Geert Wilders Goes To Temple



On October 20th 2009, Geert Wilders, a Dutch politician, visited Temple University, in hopes of giving a talk on "free speech." Geert Wilders is a member of People's Party for Freedom and Democracy and a well known right wing politician. His political positions include:

1. An immigration ban of five years for immigrants from non-western countries. Foreign residents no longer shall have the right to vote in municipal elections.
2. A ban of five years on the founding of mosques and Islamic schools; a permanent ban on preaching in any language other than Dutch. Foreign imams will be forbidden to preach. Radical mosques will be closed; radical Muslims will be expelled.
3. Banning the Koran as well as a $1500 excise tax on headscarf wearing.

Mr. Wilders also produced a controversial film called Fitna which argues that Islam is a political ideology that advocates violence and terrorism against non-believers. He was invited to Temple University by two Student organizations: The Temple College Republicans and Temple University Purpose—a social work organization supposedly devoted to social justice and presenting unconventional viewpoints. The David Horowtiz Freedom Center originally proposed his visit to the Temple Republicans, offering to pay for the talk.

Upon the announcement of his impending visit, many Temple Students were angered by the visit of a well known hate preacher. The Temple Muslim Association expressed its anger with a letter to the David Horowitz Freedom Center, which responded by publishing an article called "Jihad at Temple" which claimed that the Temple MSA supported Hamas and proceeded to print personal contact information of the President of the Temple MSA. The decision was made by a coalition of progressive student groups, including Temple’s YDS chapter: The Temple Democratic Socialists, to form a counter-protest in response to Geert Wilders visit. We proceeded to embark upon a massive awareness campaign throughout the campus, attempting to get as many of the progressive student organizations involved, as well as having a strong presence at the Temple Student Government meeting (who proceeded to pass a resolution condemning the visit).

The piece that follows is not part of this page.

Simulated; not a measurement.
{"formula": "Y3Ga4Al2", "space_group": "C2/m", "property": "relaxed structure and formation energy", "method": {"name": "r²SCAN", "program": "dft", "known_error": "On alloys and other crystals with few anions or none in our tests, it missed measured formation enthalpies by 0.05 eV per atom and volumes by 1.5% on average."}, "notes": ["A learned potential took the relaxation's first steps, and DFT finished it. No distortion of lower symmetry was looked for, except any that an order of spins or orbitals brings, so the crystal may be unstable against one.", "The hull is built from a list of measured and predicted phases of these elements, in the same method. Most of those were relaxed by a learned potential and then loosely by DFT, which in a few left the potential's cell as it was.", "In our tests the cohesive energies of 22 transition metals missed by 0.4 eV per atom on average, and a compound carries its elements' errors in proportion.", "The states at the Fermi level are averaged over about 0.1 eV.", "A label such as Y1 counts that element's sites, in the structure's order.", "Our list of phases has no other structure of this formula, so none was compared."], "values": {"formation_energy_eV_per_atom": -0.691, "energy_above_hull_meV_per_atom": 18, "cohesive_energy_eV_per_atom": 4.12, "band_gap_eV": 0.0, "states_at_fermi_level_per_eV_per_atom": 0.36, "unenhanced_sommerfeld_coefficient_mJ_per_K2_per_mol_of_atoms": 0.86, "density_g_per_cm3": 5.21, "volume_Å3_per_atom": 21.22, "magnetic_order": "none", "dimensions_of_bonding": 3, "is_polar": false, "nearest_neighbours_Å": {"Ga–Al": 2.44, "Ga–Ga": 2.44, "Y–Ga": 3.14}, "neighbours": {"Y1": "8 Ga (4 at 3.15, 2 at 3.22 and 2 at 3.23 Å) and 4 Al at 3.19 Å", "Y2": "8 Ga at 3.14 to 3.23 Å and 4 Al (1 at 3.17 and 3 at 3.21 Å)", "Ga1": "1 Ga at 2.44 Å, 2 Al at 2.44 Å and 6 Y (2 at 3.17, 3 at 3.20 and 1 at 3.22 Å)", "Ga2": "2 Ga at 2.44 Å, 1 Al at 2.44 Å and 6 Y (1 at 3.14, 2 at 3.15 and 3 at 3.23 Å)", "Al": "3 Ga at 2.44 Å and 6 Y (1 at 3.17, 2 at 3.19 and 3 at 3.21 Å)"}, "lowest_mixture_of_other_formulas": [{"formula": "YGa2", "space_group": "P6/mmm", "share_of_atoms": 0.667, "formation_energy_eV_per_atom": -0.773, "structure_is_from": "the Materials Project"}, {"formula": "YAl2", "space_group": "Fd-3m", "share_of_atoms": 0.333, "formation_energy_eV_per_atom": -0.581, "structure_is_from": "the Materials Project"}], "energy_above_that_mixture_meV_per_atom": 18}, "structure": {"cell": {"a": 11.033, "b": 4.217, "c": 8.402, "beta": 102.25}, "sites": [["Y", "2a", 0, 0, 0], ["Y", "4i", 0.3354, 0, 0.3316], ["Ga", "4i", 0.0585, 0, 0.3923], ["Ga", "4i", 0.2825, 0, 0.9494], ["Al", "4i", 0.3885, 0, 0.722]], "relaxed_in": "r²SCAN", "before_relaxation": {"source": "a calculated one from the Alexandria database", "space_group": "C2/m", "cell": {"a": 10.998, "b": 4.262, "c": 8.437, "beta": 103.29}, "sites": [["Y", "2a", 0, 0, 0], ["Y", "4i", 0.3355, 0, 0.3314], ["Ga", "4i", 0.0585, 0, 0.3919], ["Ga", "4i", 0.2841, 0, 0.9507], ["Al", "4i", 0.3875, 0, 0.7211]]}}, "notes_on_the_results": {"notes": ["The formation energy is relative to hcp Y (ferromagnetic in r²SCAN, unlike the real metal; the moments lower it by about 40 meV per atom), α-Ga and fcc Al.", "The relaxed crystal is itself among the listed phases, one from Alexandria.", "No lower state came from starting with parallel or opposed spins."]}, "run_times": {"relaxation_and_ground_state": ["The learned potential PET-MAD, first guess at the structure, which DFT may not use (9 atoms): 16 s on 4 vCPUs (AMD EPYC).", "r²SCAN single point, 4 runs (9 atoms): from 6 s (200 k-points, light settings) to 15 s (60 k-points, spin-polarised) on 4 vCPUs (AMD EPYC), summing to 41 s.", "r²SCAN single point, 9 runs: from 9 s (9 atoms, 480 k-points) to 69 s (18 atoms, 120 k-points, spin-polarised, light settings) on 16 vCPUs, summing to 4.2 min.", "r²SCAN relaxation (9 atoms, 200 k-points, 6 steps): 42 s on 16 vCPUs (Intel Xeon).", "r²SCAN single point with band energies (9 atoms, 240 k-points, bands at 353 k-points): 21 s on 16 vCPUs (AMD EPYC).", "Together these used 88 vCPU-minutes."]}}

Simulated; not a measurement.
{"material": "amorphous W₈₀Ni₂₀", "nominal_atomic_percent": {"Ni": 20.0, "W": 80.0}, "how_its_cells_were_made": "The learned potential PET-MAD-S 1.6 cooled 6 melts of about 100 atoms (starting temperature 2800 to 3200 K) at 22 to 25 K/ps, with its pressure corrected to DFT's, to 45% of their starting temperature, and then to 300 K in a few ps. VASP, in r²SCAN at one k-point, without spin, then relaxed each glass's atoms and volume at 0 K. So fast a quench leaves more disorder than a real glass has, and the composition may really crystallise or unmix.", "cell": "Number 2 of 6. One cell's values scatter about the glass's.", "atoms_in_the_cell": {"Ni": 20, "W": 80}, "structure": {"method": "A learned potential's quench, relaxed in r²SCAN by VASP.", "cubic_cell_side_angstrom": 11.497, "positions_angstrom": {"Ni": [[8.61, 9.48, 7.19], [9.06, 10.85, 2.36], [3.22, 8.16, 4.97], [9.07, 5.61, 4.42], [1.12, 1.42, 4.14], [4.23, 5.34, 0.57], [7.95, 1.01, 3.76], [0.77, 7.87, 10.25], [6.55, 0.59, 8.33], [4.84, 6.33, 5.1], [6.1, 9.2, 9.47], [4.0, 10.4, 5.86], [10.32, 8.77, 1.61], [5.82, 11.34, 4.42], [1.08, 0.58, 11.26], [6.23, 8.74, 2.14], [1.26, 6.96, 8.16], [9.93, 1.87, 2.51], [2.83, 7.4, 0.53], [10.74, 4.66, 1.93]], "W": [[0.19, 6.99, 0.87], [1.42, 10.44, 9.28], [8.24, 3.65, 3.08], [7.55, 1.49, 1.33], [3.53, 11.43, 11.11], [5.52, 4.3, 10.27], [1.86, 0.31, 6.68], [4.98, 6.74, 9.74], [10.5, 6.21, 8.59], [6.8, 3.22, 7.91], [0.58, 2.54, 1.46], [8.09, 5.22, 10.01], [5.62, 8.86, 4.48], [2.75, 3.17, 3.17], [4.38, 1.4, 7.01], [2.98, 6.03, 6.91], [11.36, 4.91, 10.91], [10.76, 0.36, 8.8], [11.29, 5.14, 6.2], [11.13, 6.58, 3.57], [2.16, 1.61, 8.9], [6.7, 7.01, 0.29], [7.25, 7.37, 5.75], [6.8, 4.51, 5.13], [9.48, 7.6, 10.64], [6.36, 10.28, 6.81], [3.66, 0.99, 4.49], [9.16, 3.11, 5.61], [4.87, 1.84, 9.64], [10.72, 9.41, 3.98], [4.86, 9.22, 0.12], [1.52, 8.2, 2.86], [6.41, 11.48, 10.84], [6.71, 1.73, 5.75], [9.71, 3.55, 8.49], [1.65, 10.32, 4.56], [4.82, 4.73, 2.91], [8.49, 10.39, 9.46], [3.79, 3.9, 8.33], [1.77, 9.65, 0.55], [0.8, 7.7, 5.65], [11.33, 2.09, 6.72], [3.18, 8.52, 9.61], [8.51, 8.18, 3.25], [2.07, 3.18, 6.07], [8.19, 10.24, 4.9], [5.81, 5.64, 7.48], [6.72, 6.37, 3.16], [6.8, 4.26, 1.03], [9.8, 7.7, 5.93], [4.23, 10.77, 8.56], [1.06, 4.14, 8.47], [10.31, 0.61, 4.56], [2.21, 9.16, 7.17], [8.92, 6.14, 1.39], [4.96, 2.29, 0.76], [8.76, 0.8, 7.16], [5.71, 2.33, 3.3], [2.41, 5.75, 10.23], [1.83, 5.17, 1.75], [2.31, 5.62, 4.37], [11.33, 2.45, 10.19], [5.74, 11.23, 2.0], [10.75, 8.79, 8.42], [10.78, 9.96, 10.94], [4.44, 3.76, 5.61], [0.22, 11.16, 2.15], [10.91, 10.48, 6.47], [9.28, 3.43, 0.27], [2.71, 0.8, 1.96], [3.64, 9.78, 2.61], [2.54, 3.12, 11.16], [9.85, 0.71, 0.18], [4.81, 8.12, 7.17], [4.1, 7.17, 2.66], [7.79, 7.6, 8.55], [8.53, 5.38, 7.02], [8.16, 1.85, 9.84], [7.98, 9.52, 0.43], [0.01, 3.72, 4.05]]}}, "density": {"method": "The volume that VASP's r²SCAN gave after the learned potential's quench.", "known_error": "Against 31 measured amorphous metals it was 3% high on average, and its root-mean-square error in a change was 9%.", "g_per_cm3": 17.4}, "resistivity": {"method": "Calculated by the Kubo–Greenwood formula, in r²SCAN without spin, by our plane-wave PAW DFT code, at 500 eV on a shifted 3×3×3 mesh. The formula's delta function is broadened to a half-width of 0.1 eV at 1/e of its height. The conductivity is averaged over the axes. The structure is VASP's relaxed one, with no thermal motion, so the temperature enters only by the Fermi function. Spin–orbit coupling, localisation beyond the cell, and a real sample's impurities, voids and surfaces are left out.", "known_error": "It narrowly missed our bar on 93 measured amorphous metals with under 40% of Mn, Fe and Co. It was about 10% low on average, and the root-mean-square error of the logarithm was 26% (32% among films), against 53% for one constant. By a split made afterwards, the 71 that are based on transition metals give 21% against 28%, with 83% of clearly different pairs in the right order, where our bar is 85%. All ten that measure over 300 µΩ cm came out at 0.4 to 0.7 of that. Only one of the 93 held nitrogen, and none was a boride or phosphide of an early transition metal.", "cautions": ["Some of these results are doubtful; see the notes after them."], "at_300_k_microohm_cm": 141.0, "at_other_broadenings_microohm_cm": {"0.05 eV": 144.0, "0.2 eV": 135.0, "0.4 eV": 130.0}, "notes_on_the_results": {"cautions": ["In this cell, the program found no broadening at which the conductivity is level at 300 K.", "Among the checked alloys that were calculated at 100 to 200 µΩ cm, one constant did as well as this method (22%), so a small difference from another such alloy may not be real."]}}, "density_of_states": {"method": "Our sums over the same levels, in r²SCAN without spin, by our plane-wave PAW DFT code, each broadened by exp(−x²/s²) with s = 0.15 eV, and counting both spins.", "known_error": "It wasn't checked against measurements. A measured Sommerfeld coefficient is larger than the bare one, by the electrons' coupling to vibrations and spins.", "at_the_fermi_level_per_ev_and_atom": 0.72}, "run_times": ["r²SCAN ground state and Kubo–Greenwood sums in our DFT code (100 atoms): 303 s on 16 vCPUs (AMD EPYC)."]}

The David Horowitz Freedom Center, perhaps sensing a heavily publicized political battle was afoot, decided at the last minute to send David Horowitz to the talk. The night of his visit, we showed up in force bringing a large crowd of protesters including members of Temple Democratic Socialists, Queer Student Union, Temple University All Sides, Students for Justice in Palestine, The Feminist Majority Leadership Alliance, and of course The Temple Muslim Student Association. We made a very rigorous effort to make sure the protesters remained peaceful and calm, aware that if things got out of hand, Horowitz and his goons could easily portray us as a bunch of violent “Islamo-fascists.”

When the event began the opposition to Geert Wilders was clearly the majority in the room. Wilders proceeded to present his film (a movie not only intellectually fraudulent but badly produced as well) and then began his talk on free speech. He informed the audience that Islam was threatening Europe’s “Judeo-Christian” heritage. Islam, he maintained, was a fascistic political ideology that threatened freedom of speech, freedom of religion, and Europe’s “Western Civilization.”

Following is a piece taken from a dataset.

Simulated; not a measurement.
{"material": "amorphous Ge₃₁Sb₂₃Se₂₅Te₂₁", "nominal_atomic_percent": {"Ge": 31.0, "Sb": 23.0, "Se": 25.0, "Te": 21.0}, "how_its_cells_were_made": "A learned potential (a NEP) cooled 6 melts of about 100 atoms (starting temperature 1200 K) at 0.7 K/ps, under 0.3 GPa, and another, PET-MAD, annealed them. VASP, in r²SCAN+rVV10 without spin, then relaxed each glass's atoms and volume at 0 K. The melts were cooled under a load, which was chosen to bring six trial glasses near their measured densities. So fast a quench leaves more disorder than a real glass has, and the composition may really crystallise or unmix.", "cell": "Number 4 of 6. One cell's values scatter about the glass's.", "atoms_in_the_cell": {"Ge": 32, "Sb": 24, "Se": 26, "Te": 22}, "structure": {"method": "A learned potential's quench, last relaxed in r²SCAN+rVV10 by our DFT code.", "cubic_cell_side_angstrom": 14.612, "positions_angstrom": {"Ge": [[3.75, 3.45, 1.96], [6.58, 6.45, 6.92], [13.24, 4.72, 12.78], [10.73, 14.29, 8.31], [12.34, 10.91, 5.42], [13.83, 8.92, 5.75], [1.81, 11.4, 0.95], [6.87, 1.66, 3.25], [13.14, 6.65, 6.42], [3.3, 7.31, 10.07], [5.12, 11.13, 0.17], [10.11, 3.3, 12.67], [6.09, 7.69, 0.82], [11.66, 4.9, 5.33], [4.52, 3.79, 11.71], [8.52, 4.12, 0.59], [0.71, 6.57, 10.63], [7.92, 1.38, 10.61], [0.79, 2.68, 3.71], [11.4, 4.96, 9.65], [4.3, 1.48, 9.36], [2.24, 7.5, 7.74], [9.49, 2.77, 7.03], [14.05, 12.0, 3.93], [12.32, 12.58, 14.15], [4.76, 10.59, 7.17], [1.49, 4.98, 4.52], [2.6, 6.05, 14.14], [5.62, 7.35, 9.08], [12.72, 4.69, 3.03], [2.55, 14.09, 6.73], [13.7, 8.42, 9.86]], "Sb": [[9.39, 8.62, 13.95], [9.75, 8.46, 6.12], [9.78, 7.56, 2.12], [1.22, 9.05, 3.94], [10.59, 13.2, 12.0], [2.77, 12.5, 11.28], [7.02, 14.11, 7.25], [4.03, 5.59, 3.72], [7.41, 5.95, 2.32], [12.22, 10.5, 11.03], [6.54, 14.39, 14.21], [14.55, 12.79, 10.8], [8.99, 10.51, 8.11], [7.78, 6.33, 10.46], [5.33, 12.84, 3.9], [0.46, 1.66, 8.67], [3.05, 0.27, 12.85], [9.02, 4.5, 4.83], [14.01, 14.26, 2.6], [12.46, 0.51, 10.84], [3.43, 7.9, 1.27], [8.68, 11.09, 0.6], [0.75, 5.3, 7.09], [6.47, 10.01, 2.17]], "Se": [[6.38, 9.73, 8.89], [11.05, 5.79, 12.07], [12.0, 3.2, 6.95], [5.09, 0.3, 5.5], [7.42, 13.88, 2.67], [13.73, 2.82, 1.96], [4.45, 6.05, 12.72], [5.51, 0.52, 11.89], [13.96, 10.2, 2.35], [3.87, 13.06, 0.79], [12.0, 7.33, 8.48], [10.24, 2.42, 10.25], [6.96, 11.76, 13.26], [10.2, 10.5, 4.45], [13.82, 4.48, 10.32], [7.05, 4.02, 11.46], [2.68, 1.47, 2.86], [2.72, 1.96, 7.3], [2.09, 3.87, 0.27], [6.91, 8.07, 13.24], [8.77, 13.57, 9.65], [7.33, 8.03, 5.25], [8.65, 5.7, 8.01], [0.3, 13.68, 8.23], [6.64, 11.47, 5.74], [6.63, 1.93, 8.37]], "Te": [[9.47, 0.16, 5.86], [1.51, 2.05, 11.28], [0.32, 13.13, 13.96], [6.0, 2.65, 0.72], [14.07, 0.93, 5.13], [11.42, 13.38, 1.93], [9.22, 0.54, 13.68], [9.65, 9.19, 10.54], [0.09, 6.4, 2.79], [11.29, 5.47, 0.95], [11.81, 11.72, 7.88], [4.16, 13.29, 8.9], [9.45, 2.59, 2.7], [3.81, 8.19, 5.75], [3.87, 4.81, 9.23], [5.52, 4.29, 5.69], [0.44, 7.27, 13.2], [0.55, 9.65, 7.94], [12.41, 9.91, 13.83], [3.18, 9.72, 13.64], [12.54, 1.99, 13.29], [1.9, 11.68, 4.87]]}}, "density": {"method": "The volume that VASP's r²SCAN+rVV10 gave after the learned potential's quench.", "known_error": "It was about 4% under the measured density in 32 chalcogenide glasses and films.", "g_per_cm3": 5.38}, "thermal_conductivity": {"method": "Calculated by the harmonic theory of Allen and Feldman, in r²SCAN+rVV10 without spin, by our plane-wave PAW DFT code. That relaxed the cell's atoms again at its volume, to 0.003 eV/Å, and found its force constants by perturbation theory, at 300 eV and Γ. They were interpolated to 4×4×4 wavevectors, with the long-ranged forces of the Born charges. A mode's diffusivity sums its couplings to the others by the heat flux, and we gave that sum's delta function a Gaussian's standard deviation of 0.33 meV, which is four spacings of the lower half of the modes. The modes have Bose–Einstein statistics, and the structure is frozen at every temperature. Anharmonicity, the long free paths of sound waves, any electrons' heat and a film's interfaces are left out.", "known_error": "It usually reads low, and it failed its check on changes. For about 35 chalcogenide glasses and films at room temperature, it gave a median of about 0.75 of the measured value, and 0.6 to 1.15 for eight in ten. Most bulk selenides read about 0.7, as did Ge₂Sb₂Te₅, the best-measured film, while one laboratory's films and two Te-rich glasses mostly read high. It followed the changes among bulk Ge–Ga–Se glasses, but among like tellurides it did worse than assuming none. Other temperatures are unchecked, and many such glasses soften or crystallise below 600 K.", "at_300_k_w_per_m_k": 0.174, "along_x_y_and_z_at_300_k_w_per_m_k": [0.207, 0.168, 0.146], "by_temperature_w_per_m_k": {"100 K": 0.159, "150 K": 0.167, "200 K": 0.171, "250 K": 0.173, "300 K": 0.174, "400 K": 0.175, "500 K": 0.175, "600 K": 0.175}}, "dielectric_response": {"method": "Perturbation theory in r²SCAN+rVV10 by our DFT code, on one shifted k-point, with the ions' part from the harmonic modes at Γ. One soft mode can dominate that part in a cell.", "known_error": "These weren't checked against measurements, and defect levels in a quenched cell's gap can inflate them. In 99 chalcogenide cells the electronic constant was a median 6% above that of a method in VASP, and the static one 9%. In this cell, the program warned that the k-points may be too few for this response.", "electronic_dielectric_constant": 20.0, "static_dielectric_constant": 39.8, "mean_born_charges_e": {"Ge": 2.04, "Sb": 1.88, "Se": -2.64, "Te": -1.9}}, "run_times": ["r²SCAN+rVV10 relaxation, perturbation theory with a field and Allen–Feldman sums in our DFT code (104 atoms): 985 s on 16 vCPUs (AMD EPYC)."]}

Then came the question and answer period. To Geert Wilders (and Horowitz’s) dismay, the questions were not particularly friendly. Students, who had received copies of Wilders’ article where he argued that the Netherlands ban the Koran (printed and distributed by us), demanded to know how he could advocate for free speech and yet want to censor books and how he could call Muslims fascists when he himself argued for authoritarian policies in his home country. An attempt was made to present Mr. Wilders with a gift copy of the Koran, presented by Temple’s progressive student leaders, but we were informed we would not get a chance to speak at this “free speech event.”

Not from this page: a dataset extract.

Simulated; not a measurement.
{"formula": "BeSiP2", "space_group": "I-42d", "property": "point defect", "of": {"defect": "Fe on Be's site"}, "method": {"name": "HSE06 supercell at one k-point, with the atoms held where r²SCAN left them after a search in PBEsol, and corrected for its size", "program": "VASP 6.6.1, with our DFT code for the band gap and the permittivities, and pydefect 0.10.1 for the correction", "known_error": "Twelve levels of V to Ni in five semiconductors, none an oxide or halide, lay 0.2 eV too near the valence band on average and up to 0.75."}, "notes": ["Charges from +2 to −4 were calculated, in a supercell of 48 atoms whose images lie 9.6 Å apart. There, at one mean-value k-point, away from Γ, VASP relaxed 31 defect structures with PBEsol, and then, with r²SCAN, the best at each charge that the defect held. A relaxation stops, often at its first step in the second functional, once it is predicted to gain under 4 meV more in the first or 8 meV in the second, and that gain is counted. One that runs out of steps may have up to 50 meV left. The size correction (after Kumagai and Oba) uses a static permittivity of 9.7 to 10.1 by axis.", "VASP then ran HSE06 on four of the defect's structures and on the perfect cell, with the atoms held. Those are the states that were stable in r²SCAN or might become so, with any other spin that lay lowest in PBEsol but that neither of the two could hold, and the hybrid hasn't tested any other charge. The valence-band top is the perfect cell's highest level, moved by r²SCAN's step from its k-point to the true top, and the gap of 1.9 eV is HSE06's by our DFT code.", "Where Fe has a partly filled d or f shell, its levels are less sure, since its structures and spins come from semilocal functionals, and a hybrid too can misplace such a shell.", "An electron that might trap itself beside it wasn't sought. Only the nearest neighbours are listed, so longer bonds may be left out.", "The remaining notes are on the crystal's structure and ground state.", "The gap in r²SCAN is typically 20 to 30% too narrow, by our tests."], "caution": "Some of these results are doubtful; see the notes after them.", "structure": {"cell": {"a": 5.117, "c": 10.201}, "sites": [["Be", "4a", 0, 0, 0], ["Si", "4b", 0, 0, 0.5], ["P", "8d", 0.2367, 0.25, 0.125]], "relaxed_in": "r²SCAN", "starting_structure": "a calculated one from the Alexandria database"}, "values": {"host_band_gap_eV": 1.87, "stable_charges": [1, 0, -1], "transition_levels": [{"charges": "+1/0", "above_valence_band_eV": 0.22, "below_conduction_band_eV": 1.65}, {"charges": "0/-1", "above_valence_band_eV": 1.78, "below_conduction_band_eV": 0.09}]}, "ground_state": {"method": "r²SCAN", "program": "our DFT code", "energy_above_hull_meV_per_atom": 0, "magnetic_order": "none"}, "notes_on_the_results": {"notes": ["As the Fermi level rises through the gap, the defect's charge goes from +1 to 0, then −1. (+1/0) lies 0.22 eV above the valence-band top and 1.65 eV below the conduction-band bottom. (0/−1) lies 1.78 eV above the valence-band top and 0.09 eV below the conduction-band bottom.", "Counting from the valence-band top, the study from r²SCAN's energies, in the same gap, has (+1/0) at 0.46 eV; (0/−1) at 1.47 eV.", "At a charge of 0, with four unpaired electrons and 95% of the atoms' spin on one Fe, it has 4 P at 2.29 Å, where Be had 4 P at 2.17 Å. At a charge of −1, with three unpaired electrons and 95% of the atoms' spin on one Fe, it has 4 P at 2.24 Å, where Be had 4 P at 2.17 Å. At a charge of +1, with five unpaired electrons and 88% of the atoms' spin on one Fe, it has 4 P at 2.31 Å, where Be had 4 P at 2.17 Å.", "The level (0/−1) lies so near the conduction-band bottom that the charge −1 may not be stable."]}, "run_times": {"this_property": ["Our DFT code, r²SCAN single point (8 atoms, 75 k-points): 4 s on 4 vCPUs (Intel Xeon 6975P-C).", "Our DFT code, HSE06 single point with band energies (8 atoms, 147 k-points, bands at 2 k-points): 4.2 min on 16 vCPUs (Intel Xeon).", "Our DFT code, r²SCAN single point with band energies (8 atoms, 147 k-points, bands at 4 k-points): 6 s on 4 vCPUs (Intel Xeon).", "Our DFT code, r²SCAN DFPT Γ-point phonons, permittivity and Born charges with their ground state (8 atoms, 200 k-points, 600-point k-mesh for the density and further k-points of its own for the field's response): 17 s on 16 vCPUs (AMD EPYC).", "pydefect, finite-size charge corrections, 40 runs: 1 to 3 s each on 4 vCPUs (AMD EPYC), summing to 1.7 min.", "Its runs, timed or not, include those on the perfect crystal, and the semilocal search for the defect's structures."]}}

As it became more and more obvious that the crowd did not appreciate his presence, the organizers announced that the event would be ending an hour early, as our unfriendly questions were apparently making Mr. Wilders uncomfortable. The crowd, who had been told that this event was supposed to be about free speech, were not pleased that they were not being given a chance to speak. As Geert Wilders hurried away to give interviews to the media and David Horowitz’s face began to turn a shade of red that I did not know existed, the message of our counter-protest became abundantly clear: Fascists are not welcome at Temple University.